The Midwest is one of the most important production areas for corn and soybean worldwide, but also comprises remnants of natural tallgrass prairie vegetation. Future predictions suggest that corn (Zea mays L.) and soybean (Glycine max (L.) Merr.) production in the Midwest may be limited by precipitation and temperature due to climate change. Cross-biome long-term studies in situ are needed to understand carbon assimilation and impact of climate change on the entire region. In this study, we investigated the differences of gross primary production (GPP) and net ecosystem production (NEP) among typical (agro-) ecosystems of corn, soybean and tallgrass prairie from eddy flux stations from 2006 to 2015 under contrasting weather conditions. Corn had the highest annual GPP and NEP with 1305 and 327 g Cm-2 yr(-1), while soybean had significantly lower GPP and NEP with 630 and 34 g Cm-2, excluding additional carbon loss by yield. Corn and soybean NEP was linear related (p < 0.05) to leaf area index (LAI), height or phenological stage, confirming the strong link between plant growth and ecosystem carbon balance. Tallgrass prairie had average values of GPP and NEP of 916 and 61 g Cm-2 yr(-1), excluding loss of carbon by annual burning. Thus, prairie GPP and NEP were significantly lower than corn, but significantly higher than soybean. Probably the long fallow period on cropland, which enhanced heterotrophic respiration, and the low carbon assimilation of soybean reduced its overall carbon balance. In total, the corn-soybean agroecosystem acted as a carbon source due to carbon loss by yield removal. Values for GPP and NEP were reflected in inherent water use efficiency (IWUE*) and light use efficiency (LUE) among the agroecosystems. In addition, IWUE*, LUE or GPP of crops and tallgrass prairie were linearly related (p < 0.05) to precipitation, volumetric soil water content (VWC) and maximum air temperature. Air temperature increased IWUE* in both, cropland and prairie vegetation.

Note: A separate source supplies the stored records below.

Calculated properties

crystal, symmetry, theory, remark, result
Ti5Sn2Si, I4/mcm, r2SCAN meta-GGA, -, largest atomic moment 0.32 μB; magnetisation 0.00 T; size of the spin polarisation at Fermi level 0.0 %; lead of parallel spins over the best other order -4 meV per magnetic atom
hexagonal Pt11Gd2, P6/mmm, DFT (PBE), -, largest atomic moment 6.89 μB; magnetisation 0.71 T; size of the spin polarisation at Fermi level 0.0 %; lead of parallel spins over the best other order 0.0 meV per magnetic atom
monoclinic ScEuNa2O4, Cm, r2SCAN meta-GGA, -, largest atomic moment 5.95 μB; magnetisation 0.68 T; lead of parallel spins over the best other order 3 meV per magnetic atom
monoclinic Fe5CaAs3, P2_1/m, r2SCAN meta-GGA, -, largest atomic moment 3.06 μB; magnetisation 0.75 T; size of the spin polarisation at Fermi level 2 %; lead of parallel spins over the best other order -35 meV per magnetic atom
tetragonal Ir5FeMn2B2, P4/mbm, r2SCAN meta-GGA, -, largest atomic moment 4.04 μB; magnetisation 0.00 T; size of the spin polarisation at Fermi level 0.0 %; lead of parallel spins over the best other order -20 meV per magnetic atom
orthorhombic VFePb2O6, Amm2, r2SCAN+U, -, largest atomic moment 3.86 μB; magnetisation 0.00 T; lead of parallel spins over the best other order -237 meV per magnetic atom
CoO2, R-3m, r2SCAN+U+rVV10, -, largest atomic moment 1.04 μB; magnetisation 0.00 T; lead of parallel spins over the best other order -19 meV per magnetic atom
monoclinic MoCrO4, C2/m, r2SCAN meta-GGA, -, largest atomic moment 2.29 μB; magnetisation 0.00 T; lead of parallel spins over the best other order -42 meV per magnetic atom
monoclinic Cr2CaF10, C2, r2SCAN+U, -, largest atomic moment 1.56 μB; magnetisation 0.00 T; lead of parallel spins over the best other order -5 meV per magnetic atom
monoclinic Cu3Ni3Mn4Si2, C2/m, r2SCAN meta-GGA, -, largest atomic moment 3.93 μB; magnetisation 0.00 T; size of the spin polarisation at Fermi level 0.0 %; lead of parallel spins over the best other order -134 meV per magnetic atom
tetragonal USbP, P4/nmm, r2SCAN+rVV10, -, largest atomic moment 1.97 μB; magnetisation 0.00 T; size of the spin polarisation at Fermi level 0.0 %; lead of parallel spins over the best other order -9 meV per magnetic atom
tetragonal EuS3, P-42_1m, r2SCAN+D3, -, largest atomic moment 6.83 μB; magnetisation 0.97 T; size of the spin polarisation at Fermi level 89 %; lead of parallel spins over the best other order 2 meV per magnetic atom
cubic Ce3Sb, Pm-3m, DFT (PBE), -, largest atomic moment 0.77 μB; magnetisation 0.29 T; size of the spin polarisation at Fermi level 38 %; lead of parallel spins over the best other order 21 meV per magnetic atom
orthorhombic MnSrP2, Cmme, r2SCAN meta-GGA, -, largest atomic moment 3.39 μB; magnetisation 0.00 T; lead of parallel spins over the best other order -174 meV per magnetic atom
Gd2Ru2In, Immm, r2SCAN meta-GGA, -, largest atomic moment 7.12 μB; magnetisation 1.52 T; size of the spin polarisation at Fermi level 16 %
LiNi(PO4)F, P-1, r2SCAN meta-GGA, -, largest atomic moment 0.95 μB; magnetisation 0.00 T; lead of parallel spins over the best other order -34 meV per magnetic atom
orthorhombic palladium(II) fluoride, Pbcn, r2SCAN meta-GGA, -, largest atomic moment 1.33 μB; magnetisation 0.00 T; lead of parallel spins over the best other order -110 meV per magnetic atom
hexagonal Tc3CsTe3, P6_3/m, DFT (PBEsol), the magnetic order is undecided, largest atomic moment 0.52 μB; magnetisation 0.11 T; size of the spin polarisation at Fermi level 33 %; lead of parallel spins over the best other order 0.0 meV per magnetic atom
tetragonal Cr2MgK4F11, P4_2/mmc, r2SCAN+U, -, largest atomic moment 3.05 μB; magnetisation 0.00 T; lead of parallel spins over the best other order -4.9 meV per magnetic atom
rhombohedral WCu3Ba4O12, R-3m, r2SCAN meta-GGA, -, largest atomic moment 0.95 μB; magnetisation 0.00 T; lead of parallel spins over the best other order -18 meV per magnetic atom
orthorhombic MoScI2Br4, Pmma, r2SCAN+rVV10, -, largest atomic moment 2.01 μB; magnetisation 0.00 T; lead of parallel spins over the best other order -216 meV per magnetic atom
tetragonal FeLiI4, P-42c, r2SCAN+U, -, largest atomic moment 3.85 μB; magnetisation 0.00 T; lead of parallel spins over the best other order -8 meV per magnetic atom
monoclinic GaCoSr2O5, Cc, r2SCAN meta-GGA, -, largest atomic moment 2.72 μB; magnetisation 0.00 T; lead of parallel spins over the best other order -92 meV per magnetic atom
orthorhombic In3ZnMg2Ce, Fmm2, DFT (PBE), -, largest atomic moment 0.99 μB; magnetisation 0.00 T; size of the spin polarisation at Fermi level 0.0 %; lead of parallel spins over the best other order -3 meV per magnetic atom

However, rainfall and VWC affected crops and prairie vegetation differently: while excessive rainfall and VWC reduced GPP or IWUE* in cropland, prairie vegetation GPP and LUE were adversely affected by reduced VWC or precipitation. Future measures of climate change adaption should consider the contrasting effects of precipitation and VWC among the different agro-ecosystems in the Midwestern USA. (C) 2016 Elsevier B.V. All rights reserved.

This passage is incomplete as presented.